Model 870 Express Tactical A-Tacs Camo
Capacity:6
Sights:Ghost ring and fixed blade front sight
Features:*With tactical choke tube
SuperCell recoil pad
Gauge:12 gauge
Stock:Synthetic/digital camo
Material/Finish:Steel
Scope:Drilled and tapped for scope mounts
Type:Pump
Chokes:Tactical choke
Website:http://www.remington…
Weight:7.5 pounds
Barrel Length:18.5"
Length of Pull:13.75"
Overall Length:*40.5"
38.5"
Drop at Comb:1.5"
Drop at Heel:2"
Bore:2.75"
3"
MSRP$665.00

Editor Review

The word ‘express’ gets thrown around a lot in the firearm’s business and it seems to mean something different every time.  An ‘express’ gun or cartridge used to refer to one capable of higher than usual velocities.  Later, the term became standard for referring to weapons designed to hunt exceptionally large or dangerous prey.  Remington has curiously opted to re-define the term as, ‘the cheap-o version of a more expensive shotgun.’

Not that the 870 Express is a bad shotgun.  But there is no getting around the fact that this is the lower-cost edition of the 870 Wingmaster.  It is a pump-action shotgun available in both 12 and 20 gauge that is well-suited for most knock-around types of shotgun hunting.

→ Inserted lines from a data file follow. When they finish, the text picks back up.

## amorphous SiO2 with 4.1 OH per nm², full inhibitor layer of 1,2-ethanedithiol (bound by ethanedithiol → C2H5S2* + H*, opening a bond of the surface), 1.45 nm² cell, 3.4 molecules per nm²
r²SCAN+rVV10 results
remark: one patch of a glass that a learned potential made; sensitive to the site; the slab has a lower form; this layer may not form
slab highest occupied molecular orbital (HOMO) energy, E − E_vac: -5.95 eV
lowest unoccupied level of the slab relative to vacuum: -2.16 eV

## β-Si3N4(0001) with 6.0 × 10¹⁴ NH2/cm² and 6.0 × 10¹⁴ NH/cm², etch step (*N)2(*NH)Si(CH3) + H2O(g) → (*N)2Si(CH3)(OH)···*NH2 (H2O adding across the Si-N back bond (to *NH)), simulation box with 1.50 nm² in-plane area
r²SCAN+rVV10 results
highest occupied orbital energy of the initial slab on the absolute vacuum scale: -4.31 eV
E_LUMO (slab, before reaction, vs. vacuum): -0.57 eV
μ⊥(TS) − μ⊥(initial surface) per cell, positive toward the vacuum: -0.14 e Å

## Si(111):H, one H on each top Si atom, after substituting Cl for 0.9 H per nm², periodic surface cell, 1.15 nm² in area
r²SCAN+rVV10 results
remark: this method missed its lab check on level shifts
Ev of the slab relative to E_vac: -5.13 eV
LUMO energy of the slab with respect to the vacuum level: -3.84 eV

## clean (0001) face of α-phase Al2O3, etch step (*Br)2(*O)3AlBr → the surface without it + AlBr3(g) (AlBr3 leaving; once the site has reacted with 3 HBr), simulation box with 1.37 nm² in-plane area
r²SCAN+rVV10 results
highest occupied orbital energy of the initial slab on the absolute vacuum scale: -6.96 eV
E_LUMO (slab, before reaction, vs. vacuum): -2.46 eV

## Si0.5Ge0.5(100)-2×1 with one Cl saturating the dangling bond of each dimer atom, etch step (*Ge)SiCl3 → *GeCl + SiCl2(g) (SiCl2 leaving; once the site has reacted with 2 HCl), Si center with initial d(Si–Cl) = 2.03, 2.03, 2.04 Å and d(Si–Ge) = 2.43 Å, breaking both the 2.03 and 2.43 Å bonds, cell area 1.22 nm²
r²SCAN+rVV10 results
remark: includes the strain of a crowded layer; its k-points omit Γ, so the gap may be too wide; one random arrangement of the alloy
highest occupied orbital energy of the initial slab on the absolute vacuum scale: -6.27 eV
E_LUMO (slab, before reaction, vs. vacuum): -4.67 eV

## bare bixbyite In2O3(111), etch step CH3Cl(g) → CH3 (on 1 O) + Cl (on 2 In) (CH3Cl breaking its C-Cl bond), 1.78 nm² cell
r²SCAN+rVV10 results
highest occupied orbital energy of the initial slab on the absolute vacuum scale: -6.52 eV
E_LUMO (slab, before reaction, vs. vacuum): -5.13 eV
μ⊥(TS) − μ⊥(initial surface) per cell, positive toward the vacuum: -0.02 e Å

## H-covered Ge(111) with one adatom bound to each topmost Ge, etch step (*Ge)3GeH + HF(g) + HF(g) → (*Ge)3GeF + HF(g) + H2(g) (HF replacing H, with a second HF as the proton's relay), simulation box with 1.25 nm² in-plane area
r²SCAN+rVV10 results
remark: its k-points omit Γ, so the gap may be too wide
highest occupied orbital energy of the initial slab on the absolute vacuum scale: -4.69 eV
E_LUMO (slab, before reaction, vs. vacuum): -3.21 eV
vacuum-aligned highest occupied level of the product slab, free of gaseous products: -4.99 eV

## NH2/H-terminated AlN(10-10) (one NH2 per surface Al, one H per surface N), reaction N-AlMe(OiPr)* + NH2 → N-AlMe(OCMe2)* + NH3 (hydrogen abstraction by a radical; following N-H* + AlMe2(OiPr) → N-AlMe(OiPr)* + CH4; the grafted Al is bonded to one N and one NH2 of the surface), simulation box cross-sectional area: 0.93 nm2
r²SCAN+rVV10 results
top of the slab's occupied states referenced to vacuum before the step: -5.24 eV
pre-reaction slab LUMO (vs. vacuum): -1.06 eV
vacuum-aligned highest occupied eigenvalue of the slab in the final state without any gas-phase product: -3.45 eV
lowest unoccupied energy level of the product slab with respect to vacuum, without any gaseous by-product: -1.26 eV

## hydroxylated monoclinic HfO2(001) surface bearing 7.6 bridging OH/nm², after 3.8 OH/nm² were substituted by Cl, periodic surface cell, 1.05 nm² in area
r²SCAN+rVV10 results
Ev of the slab relative to E_vac: -7.54 eV
LUMO energy of the slab with respect to the vacuum level: -3.12 eV

## a-InGaZnO4 surface with an areal OH density of 6.9 × 10¹⁴ cm⁻², reaction O-H* + InCl3 → O-InCl2* + HCl (first ligand exchange), simulation box cross-sectional area: 1.16 nm2
r²SCAN+rVV10 results
remark: one patch of a glass that a learned potential made
vacuum-aligned highest occupied eigenvalue of the slab in the final state without any gas-phase product: -6.51 eV
lowest unoccupied energy level of the product slab with respect to vacuum, without any gaseous by-product: -4.68 eV
difference in surface-normal dipole per cell, reacted surface without any gaseous product minus the step's starting surface (positive towards the vacuum): -0.45 e Å

## bare wurtzite ZnO(10-10), etch step CHF3(g) → CHF2 (on 1 O) + F (on 2 Zn) (CHF3 breaking its C-F bond), 1.34 nm² cell
r²SCAN+rVV10 results
highest occupied orbital energy of the initial slab on the absolute vacuum scale: -5.91 eV
E_LUMO (slab, before reaction, vs. vacuum): -4.68 eV
μ⊥(TS) − μ⊥(initial surface) per cell, positive toward the vacuum: 0.19 e Å

## fluorinated monoclinic ZrO2(-111), with 18.0 F per nm², etch step HBr(g) → Br (on 1 Zr) + H (on 1 O) (HBr splitting its H-Br bond, starting over Zr and O), simulation box with 1.33 nm² in-plane area
r²SCAN+rVV10 results
remark: the surface is metastable, as it has a lower form
highest occupied orbital energy of the initial slab on the absolute vacuum scale: -9.62 eV
E_LUMO (slab, before reaction, vs. vacuum): -4.91 eV
μ⊥(TS) − μ⊥(initial surface) per cell, positive toward the vacuum: -0.08 e Å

Less prone to rattling than the Mossberg 500 (its chief competition), the 870 Express is reasonably well-made for the price.  It is mechanically reliable, well-priced, and there are a good number of after-market chokes and parts available to turn it into anything from a turkey gun, to a slug gun for deer, or even a tactical home defense rig.   This reliability and flexibility have led to the 870 being literally the world’s best selling shotgun and it has been adopted for use by police forces and militaries around the world.

The 870 Express is great for occasional use in shooting clays or upland bird hunting.  If you plan on shooting a lot of skeet or sporting clays then there are better, more specialized tools out there.  The 870 Express is something that you buy when you think that you might want to do a little bit of almost everything and you don’t own any other shotguns.

Yes, I said ‘almost’ everything.  The 870 has a dirty little secret, which is its alarming tendency to rust.  If you stared really hard at an 870 Express on a cloudy day and thought about water then that would probably be enough.  This is not something that you could even consider taking out to hunt waterfowl.  Nor even turkey on a soggy day.  I have taken a 20 gauge 870 express on a September dove hunt in very high Southern humidity and watched the dark brown speckles appear over the course of the afternoon.   Water is the kryptonite to Remington’s Superman.

If the rusting issue is a problem for you then you can either upgrade to a higher level of finish (the Marine Magnum version is intended to resist even temporary salt-water immersion) or look at some of the competing shotguns within the price range of the 870 Express.  Rust issue aside, it’s a good gun and if you intend to keep it dry then you could have many happy years together.